As we prepared to leave after
the customary picture-taking and selfies, Fr. Reyes began talking to our group.
Without the cameras and recorders, he was somehow a different person. The
conversation went from the environment, to priests and bishops, to politics and
politicians and of course, to the Mamasapano event.
This Fr. Reyes was then a
more no-holds barred person and I was slowly realizing that he was not what I
really pictured him to be. I understood the fact that he has to maintain a
sense of decorum when talking in public—especially to the media as he is often
misquoted and his interviews cut drastically that his statements are taken so
way out of context. The conversation lasted for another hour before we all
decided to meet again later that night.
The dinner that followed made
me fully realize that Fr. Reyes is a person who not only lives out his ideas
and beliefs but more so acts on them. He does understand that his voice alone
would not amount to anything which is why he tries to affect others to firstly
understand his points of views and when they do, to help him help others
understand too.
The fact that we all mostly
wanted the same things made conversations subtler and understandings deeper.
The only significant difference we had was that he was walking—or running—the
talk while I mostly lost my will to act to apathy and indifference.
Fr. Reyes was in Ilocos Norte
for two days in an attempt to save hundreds of trees in Currimao from murderous
chainsaws. During his short stay, he also learned—from Governor Imee R. Marcos
herself—that hundreds more trees in Burgos are also in peril from the wind farm
operator there.
He was told that thousands of
seedlings would be planted for every tree cut but he stressed that this will
never be enough as this would be akin to “killing a mayor and then trying to
replace him with 10 new mayors.” Truth be told, most of those trees have been
there before most of us have been born. Not only are they here first; they have
also been supporting our ecology long before we understood what that word
meant. Cutting them and replacing them with hundreds of seedlings would not
guarantee that their place in the ecology would be filled immediately. Rather
it would take those seedlings decades before they can get up to the same level.

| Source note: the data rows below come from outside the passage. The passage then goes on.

Predictions of a model fitted to DFT for possibly hypothetical materials:

According to ML-DFT-r2SCAN, the Ge_Hf + Hf_Ge antisite pair in cubic HfGe$_{8}$Si$_{7}$ (F$\bar{4}$3m, No. 216) (charge: 0) has a formation energy of a close antisite pair of 1.5 eV.
At the ML-DFT-r2SCAN level, the Mg_Au + Au_Mg antisite pair in tetragonal Mg$_{3}$Au$_{5}$ intermetallic (P4/mmm, No. 123) (charge: 0) shows a formation energy of a close antisite pair of 0.7 eV.
According to ML-DFT-r2SCAN, the Al_Ni + Ni_Al antisite pair in hexagonal La$_{3}$NiAlS$_{7}$ (lanthanum nickel aluminum sulfide) (P6$_{3}$, No. 173) (charge: 0) has a formation energy of a close antisite pair of 1.2 eV.
At the ML-DFT-r2SCAN level, the Rb–Li antisite pair in RbLiSe (P4/nmm, no. 129) (charge: 0) shows a formation energy of a close antisite pair of 2.4 eV.
According to ML-DFT-r2SCAN, As and O on each other's sites in Be3As2O8 (P-4n2) (charge: 0) has a formation energy of a close antisite pair of 9.1 eV.
At the ML-DFT-r2SCAN level, the Sn_Nb + Nb_Sn antisite pair in Heusler Co$_{2}$NbSn (charge: 0) shows a formation energy of a close antisite pair of 1.6 eV.
According to ML-DFT-r2SCAN, the Hf_Ca + Ca_Hf antisite pair in orthorhombic CaHf$_{2}$O$_{5}$ (calcium hafnium oxide) (Cmcm, No. 63) (charge: 0) has a formation energy of a close antisite pair of 0.7 eV.
According to ML-DFT-r2SCAN, the Li_Hg + Hg_Li antisite pair in monoclinic Li$_{2}$HgSiOS$_{3}$ (Cm, No. 8) (charge: 0) has a formation energy of a close antisite pair of 0.4 eV.
At the ML-r²SCAN+rVV10 level, the Pt_Se + Se_Pt antisite pair in monoclinic Pt$_{2}$Se$_{3}$ (platinum selenide) (C2/m, No. 12) (charge: 0) shows a formation energy of a close antisite pair of 2.1 eV.
At the ML-DFT-r2SCAN level, the Se_Sn + Sn_Se antisite pair in orthorhombic Mg$_{3}$Zr$_{5}$Sn$_{6}$Ir$_{3}$Se (Cmmm, No. 65) (charge: 0) shows a formation energy of a close antisite pair of 1.3 eV.
According to ML-DFT-r2SCAN, the Cu_Sr + Sr_Cu antisite pair in orthorhombic Sr$_{2}$Cu intermetallic (Pnma, No. 62) (charge: 0) has a formation energy of a close antisite pair of 2.3 eV.
At the ML-DFT-r2SCAN level, the Ti_Y + Y_Ti antisite pair in triclinic Y$_{2}$Cu(SO$_{4}$)$_{2}$(TiO$_{3}$)$_{2}$ (P$\bar{1}$, No. 2) (charge: 0) shows a formation energy of a close antisite pair of 2.5 eV.
According to ML-DFT-r2SCAN, the Mo_Ge + Ge_Mo antisite pair in tetragonal molybdenum digermanide (I4/mmm, No. 139) (charge: 0) has a formation energy of a close antisite pair of 4.6 eV.
At the ML-DFT-r2SCAN level, the Sr_Al + Al_Sr antisite pair in tetragonal SrAl$_{2}$ThO$_{6}$ (strontium aluminum thorium oxide) (P4/mmm, No. 123) (charge: 0) shows a formation energy of a close antisite pair of 7.1 eV.
According to ML-DFT-r2SCAN, the Mo_Co + Co_Mo antisite pair in mu-Mo$_{6}$Co$_{7}$ (charge: 0) has a formation energy of a close antisite pair of 0.5 eV.
According to ML-DFT-r2SCAN, the Sb_Sn + Sn_Sb antisite pair in hexagonal FrSnSb (francium tin antimonide) (P6$_{3}$mc, No. 186) (charge: 0) has a formation energy of a close antisite pair of 0.3 eV.
At the ML-DFT-r2SCAN level, the Pd_Cd + Cd_Pd antisite pair in tetragonal Pd$_{5}$CdSe (palladium cadmium selenide) (P4/mmm, No. 123) (charge: 0) shows a formation energy of a close antisite pair of 1.6 eV.
At the ML-DFT-r2SCAN level, the Ge_Nb + Nb_Ge antisite pair in cubic Nb$_{7}$Ge (niobium germanide) (Pm$\bar{3}$, No. 200) (charge: 0) shows a formation energy of a close antisite pair of 0.6 eV.
At the ML-DFT-r2SCAN level, the Ru_Si + Si_Ru antisite pair in o-ScRuSi (charge: 0) shows a formation energy of a close antisite pair of 2.2 eV.
According to ML-r²SCAN+rVV10, the Sb_S + S_Sb antisite pair in monoclinic YSb$_{7}$S$_{12}$ (C2/m, No. 12) (charge: 0) has a formation energy of a close antisite pair of 2.0 eV.
At the ML-r²SCAN+rVV10 level, the Tl_Pa + Pa_Tl antisite pair in tetragonal Tl$_{2}$PaBr$_{6}$ (thallium protactinium bromide) (P4$_{2}$/mnm, No. 136) (charge: 0) shows a formation energy of a close antisite pair of 2.3 eV.
At the ML-DFT-r2SCAN level, the Y_Ge + Ge_Y antisite pair in cubic Y$_{4}$GeAs$_{3}$ (Pm$\bar{3}$m, No. 221) (charge: 0) shows a formation energy of a close antisite pair of 4.1 eV.
According to ML-DFT-r2SCAN, the La_Al + Al_La antisite pair in tetragonal La$_{2}$AgAl$_{7}$ intermetallic (P4mm, No. 99) (charge: 0) has a formation energy of a close antisite pair of 2.9 eV.
At the ML-DFT-r2SCAN level, the La_Pt + Pt_La antisite pair in tetragonal LaPtAs (lanthanum platinum arsenide) (I4$_{1}$md, No. 109) (charge: 0) shows a formation energy of a close antisite pair of 5.5 eV.
At the ML-DFT-r2SCAN level, the Ba_Cu + Cu_Ba antisite pair in tetragonal BaCuSi$_{4}$S$_{10}$ (P4/ncc, No. 130) (charge: 0) shows a formation energy of a close antisite pair of 2.8 eV.
At the ML-r²SCAN+U level, Li and Ni on each other's sites in LiNi2O4 (I41/amd) (charge: 0) shows a formation energy of a close antisite pair of 1.2 eV.
According to ML-DFT-r2SCAN, C and Pa on each other's sites in PaC (P63/mmc) (charge: 0) has a formation energy of a close antisite pair of 10.1 eV.
According to ML-DFT-r2SCAN, the Rh_Zn + Zn_Rh antisite pair in monoclinic Nd$_{2}$ZnRhO$_{6}$ (neodymium zinc rhodium oxide) (P2$_{1}$/c, No. 14) (charge: 0) has a formation energy of a close antisite pair of 0.6 eV.
According to ML-DFT-r2SCAN, Zn and Sr on each other's sites in SrZn (P63/mmc) (charge: 0) has a formation energy of a close antisite pair of 2.9 eV.
At the ML-r²SCAN+rVV10 level, the Mo_Ru + Ru_Mo antisite pair in hexagonal Cr$_{3}$Mo$_{3}$RuAu$_{3}$Se$_{14}$ (P$\bar{6}$m2, No. 187) (charge: 0) shows a formation energy of a close antisite pair of 0.1 eV.
According to ML-DFT-r2SCAN, the Mg_Sn + Sn_Mg antisite pair in rhombohedral Mg$_{2}$Sn$_{3}$O$_{8}$ (magnesium tin oxide) (R3, No. 146) (charge: 0) has a formation energy of a close antisite pair of 0.6 eV.
According to ML-DFT-r2SCAN, the Nb_Sb + Sb_Nb antisite pair in cubic NbRuSb (niobium ruthenium antimonide) (F$\bar{4}$3m, No. 216) (charge: 0) has a formation energy of a close antisite pair of 3.1 eV.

Output of a DFT surrogate for real and hypothetical materials (not calculations)

ML-r²SCAN run on Sr4Mn4O11 in C2/m finished: bulk modulus K = 135 GPa
ML-r2SCAN+rVV10 with HSE06 band edges run on VN(100)/ML HfS2 contact (remark: this method failed a lab check) finished: n-SBH = 0.26 eV
ML-r²SCAN run on BeSbF7 in Imma finished: static relative permittivity = 3.94
ML-r²SCAN run on a-(WO3)0.55(Al2O3)0.25(SiO2)0.2 (remark: a learned potential made the glass) finished: low-frequency dielectric constant = 6.99
an ML model of a dielectric-dependent hybrid + spin-orbit coupling run on β-Al0.75In0.5Ga0.75O3/β-Al0.25In0.25Ga1.5O3 heterostructure on β-Ga2O3(001) (remark: this method failed a lab check) finished: conduction band discontinuity ΔEc (positive if higher in the second layer) = -0.03 eV
ML-HSE run on ZnAu2TiO4 in Pc finished: estimated band gap Eg = 2.03 eV
ML-r2SCAN+rVV10 run on a-(Na2O)0.6(GeO2)0.256(MgO)0.144 (remark: a learned potential made the glass) finished: volumetric mass density = 3.24 g/cm^3
ML-r2SCAN+rVV10 run on tetragonal Zr2Si(001)/cubic Ca3SnO(110) interface (remark: this method failed a lab check) finished: ideal work of separation (W_sep) = 1.33 J m-2
ML-r2SCAN with HSE06's shift run on a-Mo15Ge6Sb34Te45 (remark: a learned potential made the glass; this method failed a lab check) finished: estimated Eg (Tauc) = 0.80 eV
ML-r2SCAN+rVV10 with HSE06 band edges run on Be(0001) on YPO4(100) (zircon structure) finished: n-SBH = 3.67 eV
ML-r2SCAN+rVV10 run on Ca3Tl3SbBr3Cl6 in P-1, at 300 K finished: κL (isotopically pure) = 0.47 W/(m K)
ML-r2SCAN+D3 run on a-As51Se11S38 (remark: a learned potential made the glass) finished: formation energy = -0.02 eV atom⁻¹
ML-HSE run on SrIn2GeO6 in P21/c finished: estimated band gap Eg = 3.46 eV
ML-r2SCAN+rVV10 with HSE06 band edges run on α-AlAsO4(0001) with a tetragonal CdGeAs2(110) overlayer finished: valence band discontinuity ΔEv (positive if higher in the film) = 3.90 eV
ML-r²SCAN run on MoZn in I4/mmm finished: ΔHf = 0.04 eV atom⁻¹
ML-r2SCAN+rVV10 run on AlAsSe2Po2 in P222 (remark: without LO-TO splitting) finished: highest phonon wavenumber at q = 0 (without LO–TO splitting) = 371 cm-1
ML-r²SCAN run on stack with a mixed oxide of promethium (50%) and iodine (50%) between amorphous SiO2 and amorphous HfO2 at a coverage of 10.9×10¹⁴ cations/cm² (remark: a learned potential made the glass; this method failed a lab check; the HfO2 is largely crystalline) finished: ΔVt = -0.672 V
ML-r²SCAN run on amorphous Al51Hf31Si18 oxide (remark: a learned potential made the glass) finished: low-frequency dielectric constant = 10.4
ML-r2SCAN+rVV10 run on Sr2SiAgAs2Se2 in P21/c finished: ΔHf = -1.12 eV atom⁻¹
ML-r2SCAN+rVV10 run on Bi2Fe2Te2S3 in P-3m1 finished: mh = 1.96 m_0
ML-r2SCAN+D3 run on a-Ga33S67 (remark: a learned potential made the glass) finished: estimated band gap excluding tail states = 2.11 eV
ML-r2SCAN with HSE06 band edges run on half-Heusler YNiSb, Se on the Sb site (SeSb), in the growth that favours it most (remark: further charges may be stable) finished: defect formation energy E^f for a mid-gap Fermi level = 1.25 eV
ML-r2SCAN+rVV10 run on C24H46Cl2P2Pd in P-1 finished: shear elastic modulus = 4.81 GPa
ML-r2SCAN with HSE06 band edges run on YSe on top of O-terminated diamond(111) (remark: this method failed a lab check) finished: n-SBH = 4.21 eV
ML-r²SCAN run on amorphous SiO2/HfO2 with a mixed-oxide dipole layer (50% Bi, 50% W) (remark: a learned potential made the glass; this method failed a lab check; the HfO2 is largely crystalline) finished: ΔVt = -0.485 V
ML-r²SCAN run on Li dissolved in Cu at 650 K finished: intergranular segregation free energy = -0.24 eV
ML-r2SCAN+rVV10 run on Lu(OH)2Br in P21/m finished: bulk modulus K = 56 GPa
ML-r2SCAN+rVV10 run on a-(SiO2)0.98(Al2O3)0.02 (remark: a learned potential made the glass) finished: modulus of elasticity = 69 GPa
an ML model of a dielectric-dependent hybrid + spin-orbit coupling run on BaTiO3/LaGaO3 heterostructure on SrTiO3(001) (remark: this method failed a lab check) finished: conduction band discontinuity ΔEc (positive if higher in the second layer) = 2.16 eV
ML-r2SCAN+U run on MgCuF4 in P21/c, (11-1) surface, from the bulk band edges finished: E_vac − E_VBM = 8.05 eV
ML-r²SCAN run on vanadyl arsenate in P1 finished: shear elastic modulus = 27.4 GPa
ML-HSE06 + spin-orbit coupling run on Si1−xGex (x = 0.1875)/Si0.78125Ge0.1875Sn0.03125 heterostructure on Si(001) (remark: this method failed a lab check) finished: conduction band discontinuity ΔEc (positive if higher in the second layer) = -0.02 eV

{"compound": "ordered Ba1.5Sr0.5Si", "space_group": "Ibam", "system": "(0 1 1) face, from the bulk band edges", "method": "ML-HSE06", "ionization potential (IP) [eV]": 2.5}
{"compound": "Zn2SnSiAs4", "space_group": "I-42m", "system": "(103) surface, from the bulk band edges", "method": "ML-HSE06", "ionization potential (IP) [eV]": 5.1}
{"compound": "LiMgNbO4", "space_group": "P4322", "system": "(110) surface, from the bulk band edges", "method": "ML-r2SCAN", "ionization potential (IP) [eV]": 6.9}
{"compound": "americium tin oxide Am2Sn2O7", "space_group": "Fd-3m", "system": "(1 0 0) face, from the bulk band edges", "method": "ML-r2SCAN", "ionization potential (IP) [eV]": 4.3}
{"compound": "MgSiAs2", "space_group": "Pna21", "system": "(100) surface, from the bulk band edges", "method": "ML-HSE06", "ionization potential (IP) [eV]": 5.5}
{"compound": "Cu4PSe4I", "space_group": "I-4", "system": "(1 0 1) face, from the bulk band edges", "method": "ML-HSE06", "ionization potential (IP) [eV]": 5.5}
{"compound": "Nd2(C2O4)3·6H2O", "space_group": "P-1", "system": "(0 1 -1) face, from the bulk band edges", "method": "ML-HSE06", "remark": "4f levels left out", "ionization potential (IP) [eV]": 7.9}
{"compound": "PrZnSbO", "space_group": "P4/nmm", "system": "(1 0 2) face, from the bulk band edges", "method": "ML-HSE06", "remark": "4f levels left out", "ionization potential (IP) [eV]": 3.9}
{"compound": "CaGeO2S", "space_group": "P4mm", "system": "(1 1 0) face, from the bulk band edges", "method": "ML-r2SCAN", "ionization potential (IP) [eV]": 6.9}
{"compound": "Ca5SnSe6", "space_group": "C2/m", "system": "(201) surface, from the bulk band edges", "method": "ML-r²SCAN+rVV10", "ionization potential (IP) [eV]": 4.6}
{"compound": "barium vanadium oxide Ba2V3O9", "space_group": "P21", "system": "(0 0 1) face, from the bulk band edges", "method": "ML-r2SCAN", "ionization potential (IP) [eV]": 5.0}
{"compound": "barium manganese selenide BaMnSe2", "space_group": "P21/c", "system": "(1 1 -2) face, from the bulk band edges", "method": "ML-HSE06", "ionization potential (IP) [eV]": 5.1}
{"compound": "Ba6PoO8", "space_group": "Fm-3m", "system": "(1 1 1) face, from the bulk band edges", "method": "ML-r2SCAN", "ionization potential (IP) [eV]": 2.2}
{"compound": "InVBr2F", "space_group": "P4/mmm", "system": "(110) surface, from the bulk band edges", "method": "ML-r²SCAN+U", "ionization potential (IP) [eV]": 4.7}
{"compound": "CrVO4 (chromium vanadate)", "space_group": "Cmcm", "system": "(0 0 1) face, from the bulk band edges", "method": "ML-r²SCAN+U", "ionization potential (IP) [eV]": 6.4}
{"compound": "SrGeF6", "space_group": "R-3m", "system": "(01-18) surface, from the bulk band edges", "method": "ML-r2SCAN", "ionization potential (IP) [eV]": 9.8}
{"compound": "platinum magnesium sulfide PtMgS2", "space_group": "Pmc21", "system": "(1 1 0) face, from the bulk band edges", "method": "ML-r2SCAN", "ionization potential (IP) [eV]": 5.4}
{"compound": "manganese iron fluoride MnFe2F6", "space_group": "C2/c", "system": "(2 0 -1) face, from the bulk band edges", "method": "ML-r²SCAN+U", "ionization potential (IP) [eV]": 5.9}
{"compound": "LiVF3", "space_group": "P6322", "system": "(0001) surface, from the bulk band edges", "method": "ML-r2SCAN", "ionization potential (IP) [eV]": 3.7}
{"compound": "BaBiCuTe3", "space_group": "P21/m", "system": "(100) surface, from the bulk band edges", "method": "ML-HSE06", "ionization potential (IP) [eV]": 4.6}
{"compound": "Cd2GeSe4", "space_group": "Pnma", "system": "(001) surface, from the bulk band edges", "method": "ML-r2SCAN", "ionization potential (IP) [eV]": 5.8}
{"compound": "MgFe2As2H2O10", "space_group": "P21", "system": "(102) surface, from the bulk band edges", "method": "ML-HSE06", "ionization potential (IP) [eV]": 8.7}
{"compound": "Cd3NiO4", "space_group": "P2/c", "system": "(10-1) surface, from the bulk band edges", "method": "ML-r²SCAN+U", "ionization potential (IP) [eV]": 4.9}
{"compound": "barium zirconium oxide BaZr2O5", "space_group": "C2/m", "system": "(1 1 0) face, from the bulk band edges", "method": "ML-r2SCAN", "ionization potential (IP) [eV]": 5.3}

And with climate change bearing down on us, cutting the only living things that
can help us stop or even mitigate its effects is nothing short of sheer idiocy.
The solar power project is a
“green” project designed to help wean away this world from carbon-polluting
power sources in the long term. But cutting hundreds of trees for this project
poses the most extreme irony of all: an environment-friendly project that needs
to destroy the environment first.
The two-day stay will never
be enough to make every Ilocano—or even most Ilocanos for that matter—in Ilocos
Norte understand the importance of trees and thus the need to save them from
being cut. And he can run from the farthest corner of the province to the other
corner and he may still fail in his attempt to save those trees.
The only persons who can save
those trees are us. And Fr. Reyes is simply making us understand why we need to
save them. We can either listen or shut our ears; but in the end it will be us
who will have to face the consequences and no one else.